I think John's intention is reasonably clear.
Maybe it would stop this level of legal wrangling if you could draft
something that you think is clear enough for us to vote on. This might help
to stop the legalities getting in the way of what the members of SUO intend.

Regards,
Chris

-----Original Message-----
From: owner-standard-upper-ontology@majordomo.ieee.org
[mailto:owner-standard-upper-ontology@majordomo.ieee.org]On Behalf Of
Schoening, James R CECOM DCSC4I
Sent: 08 October 2001 17:44
To: 'John F. Sowa'; Standard-Upper-Ontology (E-mail)
Subject: SUO: IEEE legal opinion coming; John Sowa's motion


John and All,

        I agree with the consensus that we could benefit from clearer
guidance from IEEE.  I just talked to Lowell Johnson (CS VP Standards) who
agreed to push harder for this.  As he stated in his message to SUO, this
matter was taken up by the attorney for the IEEE Standards Association.
Lowell will make some calls tomorrow to push for a rapid and clear response,
which should be within a week.

        John, Your motion as stated is not clear enough for me to determine
if it is in order.  You'll need to clearly state what YOU want to propose,
not loosely refer to the guidance from the parliamentarian.
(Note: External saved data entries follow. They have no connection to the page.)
Within hybrid DFT (HSE06), cubic Sc3MgO (Pm-3m) is found to have a lowest q = 0 optical phonon frequency ν_opt (minus sign if imaginary) of 214.8 cm⁻¹.
A-Gd2O3 ((10-10) biaxial strain, ε = -1.2%) was studied in DFT (PBEsol), where its net magnetization equals 2.8 μB per atom.
cubic Ti6PtAg (Pm-3) was studied in r2SCAN+rVV10 (remark: doubtful: the average over energy may be far from the value at the Fermi level itself, and can even change the other way), where its density of states N(E) averaged over approximately E_F ± 0.2 eV equals 1.067 states/eV per atom.
Within PBEsol+DMFT, anti-CdI2-type Ti2O (P-3m1) (uniaxially strained by +2% along [1-100]) is found to have a computed band gap of 0.0 eV.
rhombohedral BaAgZnIn (R3m) was studied in PET-OMAD-S (machine-learned potential), where its lowest q = 0 optical phonon frequency ν_opt (minus sign if imaginary) equals 62.13 cm⁻¹.
Within hybrid DFT (HSE06), tetragonal Pb4CdTe5 (I4/mmm) is found to have a computed band gap of 0.7 eV.
tetragonal Zr6IrPd (I4/mmm) was studied in DFT (r2SCAN), where its density of states N(E) averaged over approximately E_F ± 0.2 eV equals 0.862 states/eV per atom.
Within PBEsol+DMFT, Fe (Fm-3m) is found to have a long-time d-shell moment in the paramagnet (maximum over sites) of 0.616 μ_B, a largest instantaneous d-shell magnetic moment of 1.918 μ_B and a quasiparticle mass renormalization of 1.896.
tetragonal LaPt2Cd2 (I4/mmm) was studied in DFT (r2SCAN), where its density equals 11.40 g/cm3, its avg. NN distance r_NN equals 2.822 Å, its unit cell dimension a equals 4.111 Å, its c-axis lattice parameter equals 13.00 Å and its Cd-site bond length averaged over the 4 nearest neighbours equals 2.819 Å.
Within r2SCAN+SOC, orthorhombic SrCdZn2In (Imm2) is found to have a mean atomic volume of 24 Å³/atom.
Within DFT (PBEsol), CsCaP (P-62m) is found to have a lowest q = 0 optical phonon frequency ν_opt (minus sign if imaginary) of -131.2 cm⁻¹.
rhombohedral B5Bi2As2Sb (R3m) ((0001) biaxial strain, ε = -1%) was studied in DFT (r2SCAN), where its computed lowest direct band-gap energy E_dir equals 0.671 eV.
Ca2Pd2Sn (Immm) was studied in hybrid DFT (HSE06), where its lowest q = 0 optical phonon frequency ν_opt (minus sign if imaginary) equals 77.71 cm⁻¹.
Within DFT (LDA), orthorhombic AgAuSn8 (C222) (remark: doubtful: the cell and its end members may not have kept one structure) is found to have a formation energy referenced to the Ccce phases of AuSn4 and AgSn4 of 0.456 meV/atom.
tetragonal Zr3BC3 (P4/mmm) was studied in hybrid DFT (HSE06) (remark: without LO-TO splitting), where its highest Γ-point phonon frequency equals 1284 cm⁻¹.
Within DFT (r2SCAN), orthorhombic Pb3ZnSe2Te2 (Amm2) (remark: doubtful) is found to have an electron effective mass of 0.20 m_0.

You may want to
wait for the aforementioned legal opinion to see if this changes anything.

Jim Schoening

-----Original Message-----
From: John F. Sowa [mailto:sowa@bestweb.net]
Sent: Friday, October 05, 2001 7:57 PM
To: Schoening, James R CECOM DCSC4I
Cc: Standard-Upper-Ontology (E-mail)
Subject: Motion to resolve the impasse


----snip-----------
John Sowas motioned:

 I hereby submit the
following motion:

   Considering the varying opinions about the validity of the
   SUMO vote and the narrow plurality for the affirmative,
   I move that a vote be taken on whether to accept the
   recommendations by either

   - the IEEE parliamentarian, who said that a majority of all
     votes cast (including abstentions) is necessary for a decision,

   or

   - the chair, who said that a plurality of votes (i.e., not
     counting abstentions) is sufficient for a decision.